5: Take it to Washington-and then take it over.

It's the beginning of 2019, and the Greens have made historic gains in a very short period of time. They have the backing of many prominent individuals, a substantial number of Americans now choose to side with them over the Democrats (which are still shrinking), and though they still don't control the government, they're now very much a mainstream party.

Now comes their greatest challenge: winning the White House. Despite hostility from the corporate media, they enjoy a lot of support from the American people during the first months of the 2020 campaign season, with their presidential frontrunner experiencing a steady rise in the polls. And after the Greens take over more of the country's local governments than ever in November of 2019, the game is on.

With much of the left now with the Green Party, the Democratic base and leadership is almost entirely made up of corporatists, which means that the Greens have an edge. If Hillary Clinton is the next president, they'll find themselves running against one of the worst Democratic candidates imaginable, and if she isn't, the 2020 Democratic nominee will most certainly be just as politically unappealing as her. For this reason, I think the Greens will have a good chance of surpassing the Democrats in both membership and the polling numbers of their presidential nominees in 2020.
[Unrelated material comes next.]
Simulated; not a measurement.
{"formula": "Cu3Mn2F12·12H2O", "space_group": "P-1", "property": "surface energy and band edges", "of": {"face": "(0 1 0)", "terminations": ["F, with F at 0.28 Å and O at 0.51 Å beneath it as cut", "HO, with H at 0.10 Å beneath it as cut"]}, "method": {"name": "r²SCAN+U (U = 1.7 eV on Mn) on a slab", "program": "dft"}, "notes": ["The slab's two sides differ, so its energy and stress are their means, and any pair of numbers is in the order of the terminations.", "In the slab's middle, the orbitals that have a U started from the crystal's own filling. Near its faces they went on from a thinner slab's, which had started from that too. The free atoms were slightly shaken. The outer ions' other fillings weren't searched, and one may lie lower.", "The slab is bare and stoichiometric. A learned potential (PET-OMat) chose its cut and starting positions, from which r²SCAN+U relaxed it, with its middle held.", "The remaining notes are on the crystal's structure and ground state.", "r²SCAN+U can choose the wrong magnetic order, or give one to a crystal that really has none."], "caution": "Some of these results are doubtful; see the notes after them.", "structure": {"cell": {"a": 7.455, "b": 7.535, "c": 8.091, "alpha": 89.66, "beta": 88.44, "gamma": 86.76}, "sites": [["Cu", "1a", 0, 0, 0], ["Cu", "1e", 0.5, 0.5, 0], ["Cu", "1f", 0.5, 0, 0.5], ["Mn", "1d", 0.5, 0, 0], ["Mn", "1g", 0, 0.5, 0.5], ["O", "2i", 0.0341, 0.2321, 0.1033], ["O", "2i", 0.0749, 0.0995, 0.7856], ["O", "2i", 0.2481, 0.966, 0.4496], ["O", "2i", 0.2561, 0.5142, 0.9071], ["O", "2i", 0.425, 0.5964, 0.2144], ["O", "2i", 0.4815, 0.2431, 0.4144], ["H", "2i", 0.0168, 0.2153, 0.7585], ["H", "2i", 0.022, 0.2261, 0.2272], ["H", "2i", 0.1571, 0.2657, 0.0802], ["H", "2i", 0.2067, 0.1098, 0.7755], ["H", "2i", 0.1649, 0.0712, 0.4392], ["H", "2i", 0.1801, 0.8796, 0.5126], ["H", "2i", 0.1677, 0.6118, 0.9316], ["H", "2i", 0.2573, 0.499, 0.7868], ["H", "2i", 0.2957, 0.6013, 0.2433], ["H", "2i", 0.3968, 0.3269, 0.4724], ["H", "2i", 0.4506, 0.2452, 0.2968], ["H", "2i", 0.4687, 0.7168, 0.2278], ["F", "2i", 0.0039, 0.235, 0.4128], ["F", "2i", 0.0873, 0.582, 0.2941], ["F", "2i", 0.2305, 0.4553, 0.5755], ["F", "2i", 0.2834, 0.902, 0.0274], ["F", "2i", 0.4029, 0.2217, 0.1009], ["F", "2i", 0.4218, 0.1033, 0.7707]], "relaxed_in": "r²SCAN+U (U = 1.7 eV on Mn)", "starting_structure": "a measured one from the Crystallography Open Database", "slab": {"atoms": 159, "thickness_A": 22.6, "surface_cell": {"a": 7.45, "b": 8.09, "gamma": 91.6}}}, "values": {"mean_surface_energy_J_per_m2": null, "ionisation_energy_eV": null, "electron_affinity_eV": null}, "ground_state": {"method": "r²SCAN+U", "program": "dft", "energy_above_hull_meV_per_atom": 0, "magnetic_order": "ferrimagnetic", "kind_of_order_is_decided_in_this_method": false}, "notes_on_the_results": {"notes": ["The slab, or the cell that it's set against, may not have kept the crystal's state of spins and orbitals, since the slab has under a quarter of that cell's gap. So its figures are unreliable, and none is given as a value.", "The cut breaks 1.7 Cu–F (2.39 Å), 1.7 Cu–O (1.94 Å), 1.7 Mn–F (2.12 Å) and 1.7 O–H (0.98 Å) bonds per nm², besides 3.3 H–F (1.61 to 1.73 Å) contacts and 1.7 H···F (1.73 Å) hydrogen bonds, for the two new faces together.", "The remaining notes are on the crystal's structure and ground state.", "The magnetic order is undecided, since the lowest states are too close to rank with confidence.", "The gap depends on the order: in r²SCAN+U and on the same k-points, another state, with opposed spins and no net moment, has a gap that is 0.10 eV wider.", "The crystal has moments on Cu, which has no U, and in our tests on such compounds the gap in r²SCAN+U was typically a third of HSE06's."], "on_the_method": {"known_error": "None applies, since it gives no value."}}, "run_times": {"this_property": ["The learned potential PET-OMat, first guess at the structure, which DFT may not use (53 atoms): 20 s on 4 vCPUs (AMD EPYC).", "The learned potential PET-OMat, screening and relaxations of candidate slabs, 8 runs: from 10 s (at most 96 atoms) to 20 min (at most 200 atoms, 12 faces) on 16 vCPUs (AMD EPYC), summing to 40 min.", "r²SCAN+U single point, 34 runs (spin-polarised): from 25 s (53 atoms, 3×3×3 k-mesh) to 42 min (159 atoms, 64 k-points, cell with vacuum) on 16 vCPUs, summing to 4.6 h.", "r²SCAN+U relaxation in a fixed cell, 15 runs (spin-polarised): from 39 s (53 atoms, 30 k-points, 7 steps) to 24 min (159 atoms, 25 k-points, cell with vacuum, 10 steps) on 16 vCPUs, summing to 94 min.", "r²SCAN+U relaxation in a fixed cell (53 atoms, 576 k-points, spin-polarised, 7 steps): 10 min on 32 vCPUs (Intel Xeon).", "r²SCAN+U single point with band energies, 4 runs (spin-polarised): from 13 s (53 atoms, 16 k-points, bands at 1 k-point) to 9.8 min (159 atoms, 64 k-points, bands at 20 k-points, cell with vacuum) on 16 vCPUs (AMD EPYC), summing to 20 min.", "HSE06 single point with band energies (53 atoms, 16 k-points, bands at 1 k-point, spin-polarised): 1.9 min on 16 vCPUs (AMD EPYC).", "HSE06 single point, 2 runs (106 atoms, 6 k-points, spin-polarised, cell with vacuum): 82 to 86 min each on 32 vCPUs (Intel Xeon).", "Together these used 210 vCPU-hours.", "These runs were for 8 cuts of its faces together."]}}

The final face-off before November, though, will likely be between the Greens and the Republicans. If Donald Trump is the next president, we'll be competing with someone who harnesses the same kind of anti-establishment, populist sentiments as we do-but twists it into a reactionary, neo-fascist direction rather than towards the politics of peace and equality that we promote. The same will be the case if Trump loses, as a new, probably even worse version of him will easily step in and take his place four years later. So ultimately, the choice that Americans will face on November 3, 2020 will come down to this: do you want  your future to be defined by the politics of fear, or by the politics of courage?

Given the demographic shift that will have taken place by then, we have good reason to believe that courage will win in that scenario. But that's far off; right now, we need to get started on creating the factors that will make it all possible. 

As for 2016, I'll continue to write articles here that promote setting those events into play, and help Greens win in the races currently within their reach. (For anyone who also lives in Humboldt County, you'll have two local Greens to vote for in November: Arcata City Council candidates Paul Pitino and someone named Valerie Rose-Campbell. Let's make this a good year for them.) The future that I envisioned is fantastical, but if we're willing to work for it, it could very well become reality.

And what if we don't succeed in 2020? If that happens, as we've learned this year, nothing should ever deter us from continuing the fight. History shows that change always comes, regardless of the direction of electoral politics. And secondly, remember that the Republicans lost in 1856. However long it takes for the Greens to do what the Republicans did, we'll one day get a Lincoln of our own.